Wild Excursions Performance

About Wild Excursions Performance

Wild Excursions Performance is a physical theatre company whose artistic purpose is to research, develop and present, both locally and on tour, performance works in which movement and original or adapted text are meaningfully inter-related. The company aims to startle, surprise, challenge and delight audiences, and to ignite in their imaginations a renewed sense of the possibilities of live performance. Wild Excursions’ productions address subjects that are central to the human journey: issues of relationship, gender and power, and the nature of the performance event itself. They often explore issues of relevance to a particular constituency, the community of gay men. Drawing from a number of performance genres and disciplines, which are deconstructed and then recombined in sometimes startling ways, the company’s productions are often subversive, interrogating conventional theatrical procedures and forms. These include works that are text-based but contain significant movement or other non-naturalistic components; works adapted from the standard play repertoire and staged in innovative ways; and works that are movement-based, but make significant use of theatrical elements. They are risky and challenging, and yet frequently employ the comedy of satire to achieve their ends. Wild Excursions Performance was founded in Vancouver in January of 1995. Artistic director Conrad Alexandrowicz hails from Toronto where he enjoyed a successful career as an independent choreographer and writer with a national profile. He is widely credited with having pioneered a form of interdisciplinary performance that is based in dance, but that makes extensive use of original or adapted text in ways that are highly effective theatrically. His work, both dance- and theatre- based, has been presented across Canada, in New York City, and in France and the U.K. Wild Excursions enjoyed considerable success over the years, establishing an enviable reputation locally and nationally for high artistic achievement and integrity. Among others, the company’s works have included The Wines of Tuscany, which toured across Canada and received numerous awards; Passion: Elysian Fields, a full-length play co-produced with Touchstone Theatre; and Dance, Little Lady, a satirical cabaret about women, dance and the patriarchy.

Conrad Alexandrowicz

CONRAD ALEXANDROWICZ is a director, writer and choreographer—a storyteller who combines elements of dance and theatre—and the founding artistic director of Wild Excursions Performance. Originally from Toronto, he performed with a number of Canadian dance companies, principally Dancemakers, which he joined in 1982, and where he began to produce his own work, much of which featured original text. He left the company in 1987 to choreograph, direct and perform independently. To date he has created over forty-five dance and physical-theatre works, some of which have been presented across Canada, in New York City, France and the U.K. In 1994 he moved to Vancouver where he founded Wild Excursions Performance.

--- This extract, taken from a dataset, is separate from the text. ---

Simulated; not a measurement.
{"formula": "LaY2Sn", "space_group": "Cmcm", "property": "magnetic ground state among collinear orders", "method": {"name": "r²SCAN", "program": "dft", "known_error": "On metals with no moment on V to Ni or in an f shell in our tests, it told rightly whether a magnet has a net moment or is an antiferromagnet in 4 of 7, gave moments to 7 of 18 that have no magnetic order, and made weak magnets' moments several times too large. Its competing phases and elements may have used any of our builds. Put on one zero, their energies agreed within 0.13 meV per atom in nine of ten, but about one magnetic run in fifty ended in another state."}, "notes": ["The moments are spins alone, and a site's is that within a sphere whose radius is about 0.4 of its atom's shortest bond.", "A label such as Y1 counts that element's sites, in the structure's order.", "The values with spin–orbit coupling rest on a further run, with no atom moved and the spins started along c. All the others leave it out.", "The polarisation is averaged over about 0.1 eV.", "r²SCAN can give a metal moments that are too large, or that the real one lacks, and can choose the wrong order."], "caution": "Some of these results are doubtful; see the notes after them.", "structure": {"cell": {"a": 4.724, "b": 23.015, "c": 4.821}, "sites": [["La", "4c", 0, 0.1955, 0.25], ["Y", "4c", 0, 0.5657, 0.25], ["Y", "4c", 0, 0.9412, 0.25], ["Sn", "4c", 0, 0.3416, 0.25]], "relaxed_in": "r²SCAN", "starting_structure": "a calculated one from the Alexandria database"}, "values": {"magnetic_order": "ferromagnetic", "kind_of_order_is_decided_in_this_method": true, "net_moment_μB_per_formula_unit": 0.99, "magnetisation_T": 0.088, "site_moments_μB": {"La": 0.26, "Y1": 0.1, "Y2": [0.17, -0.04], "Sn": -0.05}, "spin_polarisation_at_fermi_level_percent": 34, "with_spin_orbit": {"sizes_of_spin_moments_μB": {"La": 0.26, "Y": {"from": 0.03, "to": 0.17}}, "net_spin_moment_μB_per_formula_unit": 1.02}, "without_it_on_the_same_k_points": {"sizes_of_spin_moments_μB": {"La": 0.26, "Y": {"from": 0.03, "to": 0.17}}, "net_spin_moment_μB_per_formula_unit": 1.02}, "list_of_orders": [{"order": "parallel spins", "energy_meV_per_magnetic_atom": -1.3}, {"order": "parallel spins (0.1 μB on Y)", "energy_meV_per_magnetic_atom": 0}, {"order": "spins opposed in all of the Y2–Y2 pairs at 3.62 Å", "energy_meV_per_magnetic_atom": 10.6}, {"order": "no moments", "energy_meV_per_magnetic_atom": 46}]}, "ground_state": {"method": "r²SCAN", "program": "dft", "energy_above_hull_meV_per_atom": 49}, "notes_on_the_results": {"notes": ["By their coarse meshes of k-points, the list's energies can be several meV off.", "This is the lowest state found from ten collinear starts. The list's distances and energies, per magnetic atom, are from rougher runs with fewer k-points, on the structure relaxed from parallel spins. With the full k-points, and relaxed only where that promised a gain, the best other state lies 11.9 meV per magnetic atom higher. The atoms that count as magnetic here are all of the La and 1/4 of the Y."]}}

His play for two men called The Wines of Tuscany was produced three times in Vancouver, in Calgary, Victoria and Edmonton, and at the Tarragon Theatre in Toronto. It won Jessie, Dora and Sterling Awards. Other credits from this time include Dance, Little Lady! a satirical cabaret about women, dance, and the patriarchy, and Passion: Elysian Fields, his first full-length play, co-produced with Touchstone Theatre.

In 2002 he completed an M.F.A. in Directing at the University of Alberta in Edmonton, and returned to Vancouver to restart the company and his freelance professional career. He has taught at SFU, UBC, Vancouver Film School and Capilano College, and directed at Douglas College, Studio 58 and United Players. Major productions since reviving Wild Excursions include: The Singer Falls Silent, a performance piece for five actors that examines the limitations of language, which won the Critics’ Choice Innovation Award in 2004; the musical satire called Beggars Would Ride, which was nominated for eight Jessie Awards Theatre Awards; and The Boy Who Went Outside, a play-with-music based on the life, work and struggles of the American musical revolutionary and inventor Harry Partch.

In 2011 he directed the revision and remount of i think i can, a play for one actor and eight tap dancers by Florence Gibson and Shawn Byfield. It was produced and presented by Young People’s Theatre in Toronto last March and April, and was presented by the National Arts Centre in Ottawa in May. The recipient of a generous SSHRC grant, his next series of works will involve staging the poetry of Writing department colleague Lorna Crozier. This project proceeds from a belief that poetic text that is imagined and written for the page may find an enhanced impact, as well as an amplified set of meanings, when embodied by performers, working across the disciplines of theatre and dance. Working from texts by renowned Canadian poets Lorna Crozier and Erin Mouré, he has generated a number of works for actors, dancers and musicians over the last year. This program of exploration will culminate in a two-act evening of work featuring poems from a number of collections by Ms. Crozier, as well as from Ms. Mouré’s most recent book of texts called The Unmemntioable. This production will be mounted in both Victoria and Vancouver, and a short film will be realized based on the original performance work.